Читать книгу A Physical Principle of Universal Order - Jaime S. Carvalho - Страница 7

Our world—stars, planets, trees, and people—is constantly changing. Stars are born and die, the earth is continuously rotating and translating, trees have cycles of growth and decay, and the same is true with us. But this change is not arbitrary: there is an order hidden in it. We know that tomorrow will be here and next spring will arrive in the predicted time. It is the existence of this order that allows us to make plans for the future. And it is because of this order that not everything is possible in the world. We cannot fly like birds do, for instance. There are laws in nature.

Logically, however, there should be just one general law from which all other partial laws should derive. If there were two or more general laws, a clash would inevitably occur at some point along the vast time expanse of evolutionary development, with disastrous consequences. Besides being the most general of all laws, that single law of order should be simple and should reside at the beginning of all things: that is, at the level of the field, since it is from the field that every structure derives. The unitary field theory referred above fits these requirements. But how did such field theory come about?

A turning point in theoretical physics occurred somewhere from the late nineteenth to the early twentieth century, when it was recognized that in isolated systems the cause and effect relation—the causal relation characterizing any science—was not equal. This scientific conclusion contradicted what Greek philosophers had assumed and present physical science had accepted—equality of cause and effect. The principle of conservation of matter and energy, one of the pillars of modern physics, is therefore based on the equality relation. Conversely, the new unitary theory is grounded on the scientific relation of cause-effect inequality. This type of causal relation is more general than, and contains within it (when the inequality is vanishingly small), the equality relation.

Such drastic change in the foundation of physics required a correspondent change in its basic conceptions. For unitary theory, unchanging matter and energy disembodied from matter—that is, outside matter—do not exist. What exists and is directly observed is structure, which is in constant change. And structure itself is conceived as a system of relations obeying certain logical properties.

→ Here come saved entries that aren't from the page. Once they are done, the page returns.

DFT results

At the r2SCAN meta-GGA level, a B-on-Si substitution in Cu$_{2}$ZnSiS$_{4}$ (copper zinc silicon sulfide) [#7] (site fraction 1/4) shows a calculated widest gap near the Fermi level of 2.306 eV and a calculated gap between filled and empty levels of 0.000 eV. Measurements on undoped Cu2ZnSiS4 (wurtz-stannite, Pmn21) find a band gap of 2.97 eV (300 K, indirect).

crystal  system  functional  remark  surface distortion energy [eV]  adsorbate preparation energy [eV]  interaction energy of adsorbate and substrate frozen in their adsorbed geometries [eV]  nonlocal dispersion contribution to the adsorption energy [eV]  ΔZPE of adsorption [eV]  highest harmonic wavenumber of the adsorbate [cm⁻¹]
TiBr4 adsorbed on amorphous SiO2 with 4.1 OH per nm²  coverage 0.69 per nm², intact  r²SCAN+rVV10  one small patch, and a learned potential made the glass; the surface is metastable, as it has a lower form  0.04  0.01  -0.76  -0.48  0.01  406
SiF4 adsorbate on chlorinated P2_1/c HfO2(-111), 2.3 terminal and 6.9 bridging Cl nm⁻²  0.76 intact molecules per nm²  r²SCAN+rVV10  -  0.00  0.01  -0.30  -0.17  0.01  1030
First-principles data

r²SCAN+U run on NaCuCoO4 [P2/m] (remark: One compound that might be among its lowest competing phases, Cu5Co19O32 (structure by analogy, space group R3m, with 56 atoms in its primitive cell), went uncalculated, so the energy above the hull may be too low) finished: energy above the hull (EAH) = 70 meV atom⁻¹
HSE06 run on KNaMnSe3 [P-1] finished: theoretical bandgap = 0.00 eV
r2SCAN run on Sr4Bi6O19 [I23] finished: Bi 6s orbital occupancy per atom = 1.0, DOS-weighted average of E − E_VBM over occupied Bi 6s states = -9.12 eV, Bi 6p orbital occupancy per atom = 1.1, DOS-weighted average of E − E_VBM over occupied Bi 6p states = -4.27 eV, O 2p orbital occupancy per atom = 5.0, DOS-weighted average of E − E_VBM over occupied O 2p states = -2.21 eV
r2SCAN run on La2NiPtP2 [P-6m2] finished: Im ε_inter at ħω = 0.5 eV = 26, Im ε_inter at ħω = 0.75 eV = 12, Im ε_inter at ħω = 1 eV = 21, Im ε_inter at ħω = 1.25 eV = 23, Im ε_inter at ħω = 1.5 eV = 14, Im ε_inter at ħω = 2 eV = 12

The old ideas of permanent matter and flowing energy are both contained in the new idea of changing structure. Under this reasoning, energy is conceived as structural asymmetry, taken as any distortion of a latent symmetry or regularity. In other words, structure is itself a form of energy or, more specifically, structure is energy in a characteristic form. Energy and structure are thus intimately related. The changing relations of structure are very appropriate to the description of complex systems such as organisms.

Besides the concepts of matter and energy, the concepts of time and space are also changed by unitary theory. Space becomes primary and time secondary. In other words, time becomes a function of space. Furthermore, time as an entity or measured quantity is discarded from theory and replaced by the realistic, immediately observed, temporal relation of succession (later than). The irreversibility of time is thus explicitly contained in the theory. The unitary space is the three-dimensional space of our daily experience and the spatial relations of structure are those of position, orientation, rotation, translation, spin, etc. Unitary theory is a relational theory.

With the basic unitary concepts summarily defined, we can now consider the unitary field theory itself.

Fundamentally, the unitary field is thought to be made up of infinitesimally small three-dimensional particles or structures that are polarized and polarizable: that is, they possess a polar asymmetry. The field is always in process, the field structures spontaneously changing from asymmetry toward symmetry and, by the action of the field itself, back again to their initial asymmetry. But when a given structure manages to separate itself (not isolate) from the field, it loses some of its asymmetry. Stating this thought more generally: “Under isolable conditions, there is an inherent tendency in microstructure toward symmetry.” Yet total symmetry is never reached, because no structure is completely isolated from the field or isolated for too long in all respects.

Only when a structure is changing from a certain degree of asymmetry to lesser asymmetry, or more symmetry, does energy become manifested. Free energy in classical physics is structural asymmetry in unitary physics.

This single and irreversible, or one-way, process—the tendency to symmetry—is expanded from the physical field to all the four realms: preorganic, organic, psychological, and social. This universal process of change is believed to be the law of nature, which the new theory calls “unitary principle.”

The natural process of changing structure could not be simpler, but its strange and pervasive simplicity is not easily grasped by the human mind accustomed to concepts of permanence. It took over a millennium of philosophical and several centuries of scientific thought to get some insight into its operation. The problem is: how can a ceaseless transformative process be understood? How can the continuity of the universe be sustained in an apparent steady-state when everything in it is constantly changing? Surely, no arbitrariness can be allowed to exist within process. Instead, there must be some invariant within that change, some kind of inherent order. It was this evasive, almost inconceivable, natural order that was interpreted in unitary theory as a “tendency.” Tendency to symmetry corresponds to tendency to order and regularity. The universal order therefore ultimately comes from the field process.